While it may seem frustrating (and even a bit silly) that in 2016 technical failure can temporarily derail voting, the fallout is far from disastrous. Plenty of states still use nonelectric, paper-based systems for voter check-in, and none of the actual voting machines in Durham failed. According to local press, the glitch came from a third-party vendor that the county was using to send updated “authorization to vote” forms to each precinct. The computer prints out these forms for each voter to sign before voting. Officials instead used the backup printouts that had already been sent to the voting locations prior to this morning.

Even so, these failures can cause greater confusion for officials and longer wait times for voters.

It may also escalate fears that hackers will mess with voting machines on Election Day. While there are no reports that anyone tinkered with the systems in Durham, as The New York Times points out, both voter registration and voting machines have the potential to be hacked. Because the federal government doesn’t treat voter databases as critically sensitive as other documents, there is a fear that hackers (maybe even ones sponsored by Russia) could make minor changes in these databases. While voting machines differ from state to state, making it harder for a system-wide hack, many machines are wireless, and while they’re not connected to the internet while voting, they are connected just before voting begins.

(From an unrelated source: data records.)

Computed values

sodium hydroxide (NaOH) in Pbcm
functional: r2SCAN
formation enthalpy: -1.4 eV per atom
lab value: NaOH (rhombic, Cmcm): formation enthalpy = -425 kJ/mol (298 K)

TlWO3 in I41/a
functional: r2SCAN+U
net magnetic moment μ: 0.2 μB per atom

Ag2ScRuO5 in Cm
functional: r2SCAN
maximum local magnetic moment: 1.27 μB
magnetisation μ0M: 0.00 T
magnitude of the spin polarisation of the Fermi-level density of states: 38 %
energy change from FM to the most stable non-FM ordering: -163 meV per magnetic atom

phosphorus trifluoride (PF3) in P63
functional: diffusion Monte Carlo on cohesion (with LDA's fixed nodes)
cohesive energy E_coh from diffusion quantum Monte Carlo: 3.99 eV per atom

NaAsN2 in I-42d, (112) surface plane
functional: r2SCAN
remark: may be polar
surface formation energy: 1.9 J/m^2

WMoMn2 in Fm-3m
functional: r2SCAN
crystal density: 11.55 g cm⁻³
energy above the convex hull of competing phases: 259 meV atom⁻¹
cohesive energy (E_coh): 4.76 eV per atom
electronic DOS g(EF): 0.99 per eV per atom

BaRh2Ge2As4 in I4/mcm
functional: r2SCAN
crystal density: 7.27 g cm⁻³
energy above the convex hull of competing phases: 181 meV atom⁻¹
cohesive energy (E_coh): 4.05 eV per atom
electronic DOS g(EF): 0.16 per eV per atom

TiGeO4 in Cmmm
functional: r2SCAN+U
net magnetic moment μ: 0.0 μB per atom

RaSnWO6 in Pnma
functional: r2SCAN
formation enthalpy: -2.4 eV per atom

Pt3CTe in P-3
functional: r2SCAN+rVV10
mean atomic volume: 19 Å³/atom

CrCoGa4 in P4/mmm
functional: r2SCAN
mean atomic volume: 15 Å³/atom

Co2FeAl in Fm-3m
functional: PBEsol
maximum local magnetic moment: 2.70 μB
magnetisation μ0M: 1.29 T
magnitude of the spin polarisation of the Fermi-level density of states: 63 %
energy change from FM to the most stable non-FM ordering: 139 meV per magnetic atom
lab value: saturation magnetisation = 1.23 T (bulk); CoFe0.5Al0.5 (Pm-3m): ordered moment = 2.68 μB (film, 10 nm, for Fe, 300 K, XMCD sum rules)

Sr2ZnI6 in C2/m
functional: r2SCAN
formation enthalpy: -1.5 eV per atom

Fe6Zn in R-3m
functional: r2SCAN
crystal density: 7.90 g cm⁻³
energy above the convex hull of competing phases: 9 meV atom⁻¹
cohesive energy (E_coh): 4.21 eV per atom
electronic DOS g(EF): 0.64 per eV per atom

AlZr2Se6 in C2/m
functional: r2SCAN+rVV10
formation enthalpy: -1.3 eV per atom

LiMg2Si4N7 in P21
functional: HSE06
net magnetic moment μ: 0.0 μB per atom

2H-BaCoO3 in P63/mmc
functional: r2SCAN+U
mean atomic volume: 13 Å³/atom
lab value: BaCoO3 (P-6m2): volume = 13.11 Å³/atom (diffraction)

TiRu2O7 in C2221
functional: r2SCAN+rVV10
net magnetic moment μ: 0.0 μB per atom

Cr2P in Pnma, (112) surface
functional: PBEsol
WF: 4.4 eV

Ag2CdSiTe2Se2 in C2
functional: r2SCAN+rVV10
remark: the crystal is unstable
energy to release solid Se: 0.51 eV per Se atom

ferric oxide (Fe2O3) in C2/m
functional: r2SCAN+U+rVV10
crystal density: 4.89 g cm⁻³
energy above the convex hull of competing phases: 55 meV atom⁻¹
lab value: Fe2O3 (haematite, R-3c): density = 5.3 g/cm³ (specific gravity)

L12 Fe3Pd, j: 1.0, double counting: fixed, bands: pbesol, kelvin: 600
functional: PBEsol+DMFT at 600 K with J = 1 eV and a fixed double counting, paramagnetic
energy gap from paramagnetic DMFT: 0.0 eV
maximum persistent local moment μ_loc (one Cartesian component, paramagnetic DMFT): 2.61 μB
largest instantaneous local magnetic moment along one axis from DMFT: 2.83 μB

Pt2CuGa in I4/mmm
functional: r2SCAN
incompressibility: 214 GPa

MnRuIrBe in P4mm, (001) surface
functional: r2SCAN
surface formation energy: 2.5 J/m^2

GaTa3N6 in Cm
functional: r2SCAN
crystal density: 8.29 g cm⁻³
energy above the convex hull of competing phases: 169 meV atom⁻¹
cohesive energy (E_coh): 6.52 eV per atom

LiMoO2 in R-3m
functional: r2SCAN+U
stabilisation energy of the lowest-energy order found (collinear or non-collinear) with respect to the candidate's own magnetic order: 0.0 meV per magnetic atom
energy gain of noncollinear order at fixed geometry: 13.9 meV per magnetic atom
noncollinear stabilization energy relative to the most stable collinear configuration: 0.0 meV per magnetic atom
energy gain of noncoplanar order over the lowest coplanar or collinear state: 0.0 meV per magnetic atom
EFM − E_min (minimum over collinear and non-collinear orders): 228 meV per magnetic atom
net magnetization after relaxing the spin orientations: 0.00 T

WRe2Fe8Be4Si in P4/mmm
functional: r2SCAN
maximum local magnetic moment: 2.14 μB
magnetisation μ0M: 0.00 T
magnitude of the spin polarisation of the Fermi-level density of states: 0.00 %
energy change from FM to the most stable non-FM ordering: -34 meV per magnetic atom

SiB2CS2 in R3m
functional: a learned potential, on a structure that the potential relaxed and DFT didn't
mean atomic volume of the structure optimised with a machine-learned potential and not with DFT: 12.62 Å³/atom
energy of formation ΔEf from a machine-learned interatomic potential at the geometry optimized with that potential rather than DFT: -0.436 eV per atom
MLIP energy above competing phases (MLIP-relaxed structure, no DFT relaxation): 39 meV atom⁻¹

TaFe3Ir4Sb4 in P-43m
functional: r2SCAN
modulus of rigidity: 47 GPa
Young's modulus E: 128 GPa

Mn2MoO6 in P-1
functional: r2SCAN+U
calculated minimum direct band gap: 1.71 eV

NiAlO2 in C2/m
functional: r2SCAN
formation enthalpy: -2.2 eV per atom

RaAt2 in Fm-3m
functional: HSE06
calculated minimum direct band gap: 3.68 eV
calculated band gap in the presence of spin-orbit coupling: 2.71 eV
As measured, CdS (hexagonal, P63mc) has a bulk modulus of 59 GPa (293 K, polycrystal average from single-crystal data). At the GGA-PBEsol level, zincblende CdS shows a bulk modulus B0 of 62 GPa.
At the GGA-PBE level, Fe12Co9Ga2B6 [Fm-3m] shows an a of 10.55 Å.
At the rev-vdW-DF2 level, MgSnO2 [No. 25] shows a density of 4.252 g/cm3, an average nearest-neighbor distance of 2.055 Å, an a of 5.518 Å, a lattice parameter b of 5.525 Å, a cell parameter along the c axis of 8.969 Å and a mean bond length between the Mg site and its 4 nearest neighbours of 1.998 Å.
According to PBE+SOC, InAlSb2 [P-4m2] (at 4 GPa) has a V/N of 31 A^3/atom.
According to PET-MAD-S 1.6 (machine-learned potential), HfGeSi4N8 [No. 6] has a V/N of 12 A^3/atom.
According to PBE+D3(BJ), GeSc2Se2Te2 [No. 160] (at 2 GPa) has a V/N of 25 A^3/atom.
According to GGA-PBEsol, NaLiS2 [No. 156] (+1.5% biaxial strain in the (0001) plane) has an a of 4.284 Å, a cell parameter along the c axis of 9.791 Å, a density of 2.007 g/cm3, an average nearest-neighbor distance of 2.457 Å, a shortest center-to-vertex distance in the Na coordination polyhedron of 2.700 Å and a maximum first-shell bond length around sodium of 2.885 Å.
Measurements on Ta (Im-3m) find a volume of 18.01 Å³/atom (diffraction). At the GGA-PBEsol level, Ta [No. 229] shows a V/N of 18 A^3/atom.
According to HSE06@PBE, YInGaN3 [No. 12] has a theoretical Eg^dir of 1.851 eV.
At the GGA-PBEsol level, body-centered cubic Mg shows a DOS within ~0.2 eV of EF of 0.424 states/eV per atom.
At the HSE03 level, SnSi13 [No. 146] shows a theoretical bandgap of 1.0 eV.
As measured, unstrained GaN (P63mc) has a volume of 11.52 Å³/atom (diffraction). At the GFN1-xTB (tight binding) level, wurtzite GaN [P63mc] (+3.6% biaxial strain in the (11-20) plane) shows a V/N of 14 A^3/atom.
Measurements on TaS2 (2H, P63/mmc) find a highest zone-centre phonon of 400 cm⁻¹ (Raman spectroscopy). According to r2SCAN+rVV10, 1T-TaS2 (remark: without LO-TO splitting) has a maximum zone-center phonon frequency (no LO-TO splitting) of 380 1/cm.
At the GLLB-SC level, GaB2N2P [No. 8] (remark: doubtful) shows an orientationally averaged effective hole mass (harmonic average) of 0.497 m0.
According to r²SCAN, Zn4SSe2Te [No. 8] has a V/N of 23 A^3/atom.
According to PBE+D3(BJ), TaWSe4 [P-6m2] (-0.75% uniaxial strain along [11-20]) has a mean lateral strain ε_lat of 0.185 %.
According to PBE+D3(BJ), SnSSe [No. 12] (-0.5% uniaxial strain along [010]) has a V/N of 24 A^3/atom.
According to rVV10, ZnSn5Se6 [Cmm2] (remark: doubtful: it includes the strain energy of another functional's geometry) has a formation energy from the elements of -0.3 eV per atom.
According to GGA-PBEsol, TaNbN2 [No. 187] has a V/N of 11 A^3/atom.
According to WC, BaMnZn2 [No. 123] (spins ferromagnetic) has a magnetization M of 0.9 Bohr magnetons per atom.
At the GGA-PBE level, TaNb5N6 [Pmm2] shows an a of 2.953 Å, a lattice parameter b of 8.643 Å, a cell parameter along the c axis of 5.116 Å, a density of 9.276 g/cm3, an average nearest-neighbor distance of 2.228 Å and a shortest center-to-vertex distance in the Ta coordination polyhedron of 2.223 Å.
At the Stillinger-Weber (force field) level, CdHgSSe [No. 25] (+2.4% biaxial strain in the (001) plane) shows an energy relative to the unstrained structure of 7.946 meV per atom and an average of the two in-plane principal stresses (tension taken as positive) of 1.964 GPa.
At the rev-vdW-DF2 level, GeBi2Sb2I2 [No. 166] (-2.4% biaxial strain in the (0001) plane, other dimensions held) shows an energy relative to the unstrained structure of 10.65 meV per atom and an average of the two in-plane principal stresses (tension taken as positive) of -2.177 GPa.
At the GGA-PBEsol level, CuBiO2 [P4mm] shows a DOS within ~0.2 eV of EF of 0.182 states/eV per atom and a ⟨vF⟩ of 5.295 10⁵ m/s.
At the optB88-vdW level, Zn4Se3S [No. 221] shows a theoretical bandgap of 0.0 eV.
According to r²SCAN, SbGa2As3 [No. 44] (remark: doubtful: it includes the strain energy of another functional's geometry) has a formation energy from the elements of -0.1 eV per atom.
At the DFT-LDA level, zincite (ZnO) (remark: doubtful: it includes the strain energy of another functional's geometry) shows a ΔE (vs. P42/mnm phase) of -37.21 meV per atom.
At the GGA-PBE level, Ge3Si [No. 156] (-0.5% uniaxial strain along [0001]) (remark: without LO-TO splitting) shows a maximum zone-center phonon frequency (no LO-TO splitting) of 385 1/cm.
At the GGA-PBEsol level, InGaAlP3 [Imm2] shows a maximum first-shell bond length around gallium of 2.383 Å.
According to GGA-PBE, PtIrGeSi [No. 31] has a density of 12.99 g/cm3, an average nearest-neighbor distance of 2.456 Å, an a of 3.636 Å, a lattice parameter b of 5.562 Å, a cell parameter along the c axis of 6.168 Å and a mean bond length between the Ir site and its 10 nearest neighbours of 2.708 Å.
Experiment gives unstrained SrSi2 (I41/amd) a volume of 22.63 Å³/atom (diffraction). According to GGA-PBE, β-SrSi2 (+1.2% uniaxial strain along [001]) has a V/N of 23 A^3/atom.
According to WC, LaNiSi [I41md] (-4.5% biaxial strain in the (001) plane) has a V/N of 19 A^3/atom.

DFT results

Formula & Space group & System & Theory & Remark & Result & experimental value \\
\hline
GeP & - & Si substituting for P in a sheet, 1 in 24 & N12 & doubtful: a missing or small moment may come from starting with too little spin, or none & work function 5.16 eV & - \\
orthorhombic HCdOF & #31 & - & SevenNet-l3i5 (machine-learned potential) & - & volume 12.1 Å³/atom & - \\
SrRuGa & P4/nmm & (101) surface, 11.3 Å film & DFT (PBEsol) & - & density of states within about 0.2 eV of the Fermi level 0.604 states/eV per atom & - \\
hexagonal Zr$_3$Ti$_3$GaBi$_2$ & #189 & - & DFT-LDA & - & theoretical band gap 0.00 eV & - \\
monoclinic LaP$_2$ & #9 & substitutional Sr impurity at the La site (SrLa) (site 3 of 4), 1 in every 8 substituted & r2SCAN meta-GGA & - & lattice constant a 12.62 Å; lattice constant b 14.04 Å; lattice constant c 8.898 Å; mean distance from the doped site to its 10 nearest neighbours 3.161 Å; change in volume per atom 0.710 % & - \\
monoclinic V$_3$Mo$_8$ & #12 & substitutional Cr impurity at the vanadium site (Cr$_\text{V}$) (site 2 of 2), 1 in every 9 substituted & DFT-LDA & - & density of states within about 0.4 eV of the Fermi level 0.591 states/eV per atom & - \\
Sr4IrAu & P4/mmm & (101) surface, 8.5 Å film & r2SCAN meta-GGA & - & work function 2.53 eV & - \\
AlPSSe3 & P1 & Br substituting for S, 1 in 8 & r2SCAN0 & - & theoretical widest gap near the Fermi level 2.311 eV; theoretical gap between filled and empty levels 2.311 eV; net spin moment of the cell 1 μB; largest spin moment on one atom 0.292 μB & - \\
orthorhombic Hf$_2$O(001) slab & #58 & slab thickness = 7.9 Å & r2SCAN+D3(BJ) & - & density of states within about 0.2 eV of the Fermi level 0.628 states/eV per atom & - \\
tetragonal Ba$_2$MgCu$_2$ & #127 & substitutional Mn impurity at the Cu site (MnCu), Mn doping level: 12.5% & DFT-LDA & - & density of states within about 0.4 eV of the Fermi level 0.785 states/eV per atom; spin polarisation near the Fermi level -15.69 %; net spin moment of the cell 3.887 μB; largest spin moment on one atom 4.136 μB & - \\
monoclinic LaPt$_4$CuAl$_2$ & #12 & - & r2SCAN meta-GGA & - & lattice constant a 7.315 Å; lattice constant b 4.241 Å; lattice constant c 9.269 Å; density 12.40 g/cm³; mean distance to the nearest neighbour 2.630 Å; mean distance from Al to its 7 nearest neighbours 2.593 Å & - \\
orthorhombic Pb$_5$S$_2$Se$_3$(001) slab & #71 & slab thickness = 10.6 Å & r2SCAN meta-GGA & - & surface energy 0.54 J/m2 & - \\
MgLaPd2 & R-3m & (10-10) surface, 7.8 Å film & DFT (PBEsol) & - & work function 3.21 eV & - \\
CaMnF6 & C2/m & (100) surface, 7.8 Å film & HSEsol & - & net magnetic moment 0.38 μB/atom & - \\
tetragonal Sc$_2$Pd$_9$Te & #123 & substitutional P impurity at the Te site (PTe), 1 in every 4 substituted & r2SCAN meta-GGA & - & lattice constant a 3.957 Å; lattice constant c 12.21 Å; mean distance from the doped site to its 12 nearest neighbours 2.819 Å; change in volume per atom -0.504 % & - \\
rhombohedral LiSbF$_6$(10$\bar{1}$0) slab & #148 & slab thickness = 4.5 Å & r2SCAN+D3(BJ)-ATM+SOC & - & theoretical smallest direct gap 1.306 eV & - \\
tetragonal Zr$_2$PdCu$_3$In$_2$ & #115 & substitutional Sn impurity at the In site (SnIn), 1 in every 8 substituted & HSEsol & - & density of states within about 0.4 eV of the Fermi level 0.214 states/eV per atom & - \\
tetragonal CrRh$_8$ & #139 & - & DFT (PBEsol) & without LO-TO splitting & highest zone-center phonon frequency 257 cm-1 & - \\
monoclinic Co$_3$Pt$_2$Ni$_4$ & #12 & - & DFT (PBEsol) & - & volume 11.6 Å³/atom & - \\
trigonal Ba$_3$Mn$_2$WO$_9$ & #164 & substitutional Pt impurity at the Mn site (PtMn), 1 in every 4 substituted & r2SCAN0 & - & theoretical widest gap near the Fermi level 1.516 eV; theoretical gap between filled and empty levels 1.516 eV; net spin moment of the cell 13 μB; largest spin moment on one atom 4.271 μB & - \\
Ti5Ta2Pd & Fmm2 & neutral O interstitial, 32-atom cell, from the pure elements & r2SCAN+D3(BJ) & - & formation energy -5.61 eV & - \\
La2RuAlO6 & R-3 & (11-20) surface, 8.3 Å film & r2SCAN meta-GGA & - & mean distance to the nearest neighbour 1.981 Å; distance between the film's outermost nuclei 7.720 Å; shortest distance between two atoms 1.793 Å & - \\
alpha-Zn$_3$V$_2$O$_8$ & - & - & TM & - & theoretical widest gap near the Fermi level 2.852 eV; theoretical gap between filled and empty levels 2.852 eV & band gap = 2.96 eV (powder, UV-vis absorption edge with integrating sphere) \\
orthorhombic Li$_3$Ca$_2$Sc$_3$ & #38 & - & DFT (PBEsol) & - & formation energy 0.28 eV/atom & - \\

And while the machines themselves weren’t an issue in Durham’s case, many states around the country are using incredibly outdated machines, which potentially allow for other technological failures to arise. Though it’s been more than a decade since technological failures plagued the 2000 Bush/Gore election, a study out last year from the Brennan Center for Justice, found that despite the fact that voting machines are meant to be replaced every 10 to 15 years, it’s likely that in this election, 43 states will be using voting machines that are at least 10 years old.